■ **Task goal**: According to the passage on America's "strong dollar" policy, which venue did Mr. O'Neill say he would rent out to announce any change in that policy?

But, you retort, America has a "strong dollar" policy, articulated first by Committee to Save The World co-founder Robert Rubin, reaffirmed by fellow Committee member Larry Summers, and reaffirmed still again by current Treasury Secretary O'Neill. Didn't Mr. O'Neill say that he'd rent out Yankee Stadium to announce any change in that "strong dollar" policy, if in the fullness of time, he were ever to make such a change? Yes, Mr. O'Neill did in fact say that. Thus, before America could stuff a lower dollar into the deflationary ears of European and Japanese monetary authorities, it would indeed be necessary for Mr. O'Neill to change his rhetoric. But since rhetoric has been the sum and substance of American currency "policy" for many years, that shouldn't be a problem. After all, Mr. O'Neill has shown that he does know how to chew his shoe off, when his foot has inadvertently planted it in the wrong place. His prudent flip-flop on the matter of the prudence of a lending package for Brazil was a case in point.
On the matter of the America's "strong dollar" policy, my hunch is that Mr. O'Neill really would like to rent out Yankee Stadium and ditch Mr. Rubin's words. After all, no less an authority than Committee to Save the World co-founder Alan Greenspan repeatedly says that Mr. O'Neill, and only Mr. O'Neill, speaks for the President on America's currency policy. Yet Mr. O'Neill is constrained from speaking by the words of his predecessors: a most uncomfortable straightjacket on the tongue of a man that likes to talk! He could set himself free by simply declaring himself free. His time has become full.

■ **Data shown**:

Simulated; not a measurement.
{"series": "P (in place of Al) paired with another guest in Al", "what_changes": "the other guest", "about": "These values are gathered from the members' own records, and the series may have further members that aren't given here. A pair of members is compared in the methods that have both. The methods disagree on it if two put it in opposite orders, each by more than any stated margin, and it's otherwise too close to tell if one is within that margin. Signs are counted likewise. A percentage is null where the mean size is within the margin. Agreement between methods doesn't show that they're right.", "quantities": [{"quantity": "the greatest binding energy among the forms calculated, positive where the two attract, in eV", "methods_and_checks": ["Plane-wave PAW DFT in VASP 6.6.1, at 0 K and with no zero-point energy, in one periodic supercell of the ideal crystal. The learned potential PET-MAD proposed starts, and r²SCAN relaxed them. PBEsol and RPBE are single points on those structures, scaled to each one's own volume, and might themselves prefer others. All three share r²SCAN's corrections for a denser k-mesh and for elastic images. The values are corrected for elastic images. Against five measured pairs of substitutional metals in Cu and Ag, r²SCAN's mean error is 0.03 eV (29%), and it missed our mark on their differences, so close members may be out of order. The checks of interstitial guests are pending, and compounds have none. In the one test so far, in Al, a larger cell moved a value by 0.08 eV (44%) in r²SCAN, and by 0.09 in the other two. In Al the shared correction to the densest mesh is too large for PBEsol and RPBE, on average by about 40% of its size. In a test on Cu–Cu, it made their strongest binding 0.03 eV (66%) too high."], "members": [{"member": "O (between the sites)", "note": "r²SCAN's are 3.18 Å apart. Its own record lists doubts.", "r²SCAN": 0.125, "PBEsol": 0.094, "RPBE": 0.117}, {"member": "Ti (in place of Al)", "note": "r²SCAN's are 2.57 Å apart. Its own record lists doubts.", "r²SCAN": 0.179, "PBEsol": 0.163, "RPBE": 0.152}], "agreement": {"margin": 0.02, "all methods": {"on_each_member's_sign": {"agree": 2, "disagree": 0}, "on_each_pair's_order": {"agree": 1, "disagree": 0}}, "PBEsol against r²SCAN": {"on_each_member's_sign": {"agree": 2, "disagree": 0}, "on_each_pair's_order": {"agree": 1, "disagree": 0}, "mean_difference": -0.0235, "mean_absolute_difference_as_percent_of_the_mean_size": 15.5, "mean_absolute_difference_in_changes_between_members_as_percent_of_their_mean_size": 27.8}, "RPBE against r²SCAN": {"on_each_member's_sign": {"agree": 2, "disagree": 0}, "on_each_pair's_order": {"agree": 1, "disagree": 0}, "mean_difference": -0.0175, "mean_absolute_difference_as_percent_of_the_mean_size": 11.5, "mean_absolute_difference_in_changes_between_members_as_percent_of_their_mean_size": 35.2}}}, {"quantity": "the binding energy of the closest form calculated (r²SCAN's lowest of any within 0.15 Å of the least distance), positive where the two attract, in eV", "methods_and_checks": ["Plane-wave PAW DFT in VASP 6.6.1, at 0 K and with no zero-point energy, in one periodic supercell of the ideal crystal. The learned potential PET-MAD proposed starts, and r²SCAN relaxed them. PBEsol and RPBE are single points on those structures, scaled to each one's own volume, and might themselves prefer others. All three share r²SCAN's corrections for a denser k-mesh and for elastic images. The values are corrected for elastic images. Against five measured pairs of substitutional metals in Cu and Ag, r²SCAN's mean error is 0.03 eV (29%), and it missed our mark on their differences, so close members may be out of order. The checks of interstitial guests are pending, and compounds have none. In the one test so far, in Al, a larger cell moved a value by 0.08 eV (44%) in r²SCAN, and by 0.09 in the other two. In Al the shared correction to the densest mesh is too large for PBEsol and RPBE, on average by about 40% of its size. In a test on Cu–Cu, it made their strongest binding 0.03 eV (66%) too high."], "members": [{"member": "O (between the sites)", "note": "r²SCAN's are 2.70 Å apart. Its own record lists doubts.", "r²SCAN": -0.267, "PBEsol": -0.288, "RPBE": -0.17}, {"member": "Ti (in place of Al)", "note": "r²SCAN's are 2.57 Å apart. Its own record lists doubts.", "r²SCAN": 0.179, "PBEsol": 0.163, "RPBE": 0.152}], "agreement": {"margin": 0.02, "all methods": {"on_each_member's_sign": {"agree": 2, "disagree": 0}, "on_each_pair's_order": {"agree": 1, "disagree": 0}}, "PBEsol against r²SCAN": {"on_each_member's_sign": {"agree": 2, "disagree": 0}, "on_each_pair's_order": {"agree": 1, "disagree": 0}, "mean_difference": -0.0185, "mean_absolute_difference_as_percent_of_the_mean_size": 8.3, "mean_absolute_difference_in_changes_between_members_as_percent_of_their_mean_size": 1.1}, "RPBE against r²SCAN": {"on_each_member's_sign": {"agree": 2, "disagree": 0}, "on_each_pair's_order": {"agree": 1, "disagree": 0}, "mean_difference": 0.035, "mean_absolute_difference_as_percent_of_the_mean_size": 27.8, "mean_absolute_difference_in_changes_between_members_as_percent_of_their_mean_size": 27.8}}}]}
"the cycles deposit an excess of the co-reactant's metal; the co-reactant by itself, from the clean face, goes on depositing its own metal"}, "°C": [100, 150, 200, 250, 300, 350, 400], "Ti in a cycle": [0, 0, 0, 0, 0, 0, 0], "Al in a cycle": [0, -0.033, -0.067, 0.049, 0.16, 3.0, 6.7], "Ti from the precursor alone, with no sink for its carbon": [0, 0, 0, 0, 0, 0, 0.012], "Ti from the precursor alone, if its residues can form solids, and its carbon graphite, with no barrier": [0, 0, 0, 0, 0, 0, 0.025], "atoms from Al(CH3)3 alone, in one dose after a long one on the clean face": [0, 0, -0.018, 0, 0.17, 0.29, 0.42], "still_changing_in_the_last_cycle": "125 to 250 and 300 °C", "C left in broken ligands by its first dose": [0, 0, 0, 0, 0, 0.0074, 0.037], "at_325_°C_where_the_cycles_give_no_growth": {"left_on_each_nm2": {"Al*": 9.2, "CCC*": 5.3, "Al(CH3)*": 0.26}, "most_limiting_step": "None was confirmed. Making Ti(cyclo[CCHCHCHCH])* → Ti* + cyclo[CCHCHCHCH]* ten times faster both ways raises the growth a few cycles later from 1.7e-05 to 0.00013, the most of 5 tried that pile up no residue, but that gain fades. Over the last 20 of 200 more cycles the mean growth is 1.8e-06 with that haste, and 1.1e-05 without. No other step was followed so long."}}, "rev-vdW-DF2, if every adsorbate crowds every other": {"50 to 275 °C": "no growth of Al3Ti, with solid TiC favoured", "300 to 325 °C": "no growth of Al3Ti, with solid C favoured", "350 to 425 °C": "no growth of Al3Ti, with solid TiC favoured", "450 to 500 °C": "no growth of Al3Ti, with solid C favoured", "525 to 575 °C": "the cycles deposit an excess of the co-reactant's metal, with solid C favoured", "600 to 650 °C": "no growth of Al3Ti, with solid TiC favoured"}}, "one_simulated_cycle": {"about": "Cycle 24 of rev-vdW-DF2's simulation at 400 °C, on each nm². Only the largest amounts are given.", "doses": [{"dose": "Ti(CH3)2Cp2", "gases_given_off_less_taken_up": {"CH3(g)": 0.019}, "left_after_its_purge": {"Al*": 9.4, "CCC*": 5.4, "Al(CH3)*": 0.73}, "change_in_solids": {"Al(s)": 0.03}}, {"dose": "Al(CH3)3", "gases_given_off_less_taken_up": {"CH3(g)": 11, "Al(CH3)3(g)": -4.6, "AlH(CH3)2(g)": 0.017}, "left_after_its_purge": {"Al*": 9.4, "CCC*": 5.4, "Al(CH3)*": 3.9}, "change_in_solids": {"Al(s)": 1.4}}, {"dose": "H2", "gases_given_off_less_taken_up": {"AlH(CH3)2(g)": 1.4, "H2(g)": -0.73, "CH3(g)": 0.2}, "left_after_its_purge": {"Al*": 9.4, "CCC*": 5.4, "Al(CH3)*": 0.75}, "change_in_solids": {"Al(s)": 1.6}}]}, "simulated_window_up_to_400_°C": {"rev-vdW-DF2": "none", "r²SCAN+rVV10": "none", "optB88-vdW": "none", "RPBE": "none", "agreement": "No functional has one.", "rev-vdW-DF2, if every adsorbate crowds every other": "none"}}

■ **Task result**: Yankee Stadium